Source passage
********

CENTERPOINT ENERGY SAVINGS PLAN
Notes to Financial Statements
December 31, 2008 and 2007
(b) Adoption of Accounting Pronouncements
On January 1, 2008, the Plan adopted Financial Accounting Standards Board (FASB) Statement of Financial Accounting Standards No. 157, Fair Value Measurements (SFAS No. 157), which defines fair value, establishes a framework for measuring fair value, and expands disclosure about fair value measurements. This pronouncement did not require any new fair value measurements. In February 2008, the Plan adopted FASB Staff Position (FSP) SFAS No. 157-2, Effective Date of FASB Statement No. 157 (FSP SFAS No. 157-2), which defers the effective date of SFAS No. 157 for one year for non-financial assets and non-financial liabilities that are not disclosed at fair value in the consolidated financial statements on a recurring basis. FSP SFAS No. 157-2 did not defer the recognition and disclosure requirements for financial or non-financial assets and liabilities that are measured at least annually. In October 2008, FSP SFAS 157-3, Determining the Fair Value of a Financial Asset in a Market That Is Not Active (FSP SFAS No. 157-3) was issued and effective for periods for which financial statements have not been issued. This FSPs guidance clarifies various application issues with respect to the objective of a fair value measurement, distressed transactions, relevance of observable data, and the use of management’s assumptions. The adoption of SFAS No. 157, FSP SFAS No. 157-2, and FSP SFAS No. 157-3 did not have any effect on the changes in net assets or the financial position of the Plan.
In April 2009, FSP SFAS No.157-4, Determining Fair Value When the Volume and Level of Activity for the Asset or Liability Have Significantly Decreased and Identifying Transactions That Are Not Orderly (FSP SFAS No. 157-4) was issued. Under FSP SFAS No. 157-4, if the reporting entity has determined that the volume and level of market activity has significantly decreased and transactions are not orderly, further analysis is required and adjustments to the quoted prices or transactions might be needed. FSP SFAS No. 157-4 is effective for interim and annual reporting periods ending after June 15, 2009; the Company is currently evaluating the impact on the Plan’s financial statements.
(c) Investment Valuation and Income Recognition
The Plan recognizes net appreciation or depreciation in the fair value of its investments. Investments are reflected at fair value in the financial statements, except for fully benefit-responsive investment contracts which are stated at contract value. Security transactions are recorded as of the trade date. Interest income is recorded on the accrual basis. Dividends are recorded on the ex-dividend date.

********

Brief A
Using the savings plan notes, list the four application issues that the guidance in FSP SFAS No. 157-3 clarifies.
Brief B
According to the savings plan notes, at what value are fully benefit-responsive investment contracts stated?

Material provided

********

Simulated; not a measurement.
{"material": "amorphous Mg₀.₅Si₀.₅O₁.₀₉N₀.₂₇ on GaN", "family": "amorphous insulators on GaN and silicon carbide", "design": {"channel": "GaN", "host": "Mg", "guest": "Si", "share": 0.5, "nitrogen": 0.2}, "what": "one periodic stack of amorphous Mg₀.₅Si₀.₅O₁.₀₉N₀.₂₇ and GaN(0001), with two interfaces", "formula": "Ga120Mg28H18N136O69Si28", "method": "Quenched from the melt with the learned potential PET-MAD, and partly relaxed in r²SCAN with the channel's inner planes held. The barriers use this stack's line-up, HSE06 edges for the channel, and dielectric-dependent PBE0 edges for the vibrating glass. The channel is two mirrored halves, whose backs are capped with hydrogen and face each other across a gap.", "check_against_measurements": {"summary": "Barriers for holes were compared with 18 photoemission values from three groups, mostly of simple oxides on GaN. A change of insulator within one group's values was 0.63 eV off, against 1.03 eV for predicting no change, but among the metal oxides alone it was hardly better than predicting no change. Barriers for electrons failed the same check (1.6 eV off, no better than no change), and oxynitrides, the interface's own dipole and the other properties are unchecked.", "properties": {"barrier for holes": {"bar": "missed, with an error in a change of 0.63 eV, where 0.5 was allowed and predicting no change gives 1.03", "least_change_taken_as_resolved": "0.65 eV"}}, "failed": {"barrier for electrons": "an error in a change of 1.63 eV, against a bar of 0.50 and 1.60 for predicting no change"}}, "known_limit": "Against 12 measured cases on GaN and SiC, ten of this method's conduction edges were within about 0.8 eV, as often high as low. MgO's was about 3 eV too low, and that of an oxide of Al and Ti 1.5 eV too high. So a change in the barrier for electrons between insulators was no better than predicting none.", "caveats": ["By our own rule, a cell is partly crystallised if its cations' strongest Bragg peak is over half a perfect crystal's. Glassy ones have 0.15 to 0.4 of it, and some lie between.", "The hybrid's gaps of these glasses can miss those of real films by about 2 eV either way. Silica's is 9.9 eV against a measured 8.9 (Afanas'ev and Stesmans, 2000), and MgO's barriers on GaN are 2.3 eV for holes and 0.1 for electrons, against a measured 1.2 and 2.8 (Supardan and colleagues, 2019)."], "why_null": "On GaN, this method put the conduction edge about 3 eV too low for MgO, and 1.5 eV too high for an oxide of Al and Ti, so it gives no barrier for electrons for insulators like those.", "against_photoemission": "This very pair wasn't compared. In the check's MgO on GaN, the insulator's conduction edge over the channel's valence edge is 2.91 eV below one group's measured value, and the barrier for holes is 1.12 eV above one group's measured value. In the check's SiO₂ on GaN, the barrier for holes is within 0.1 eV of the median of 2 series of measurements (whose values span 1.2 eV). Nitrogen moves the valence edge, and this design may miss by another amount.", "quench_ps": 13.8, "partly_crystallised": false,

********

Task solution A
- The objective of a fair value measurement
- Distressed transactions
- Relevance of observable data
- The use of management's assumptions

Task solution B
Contract value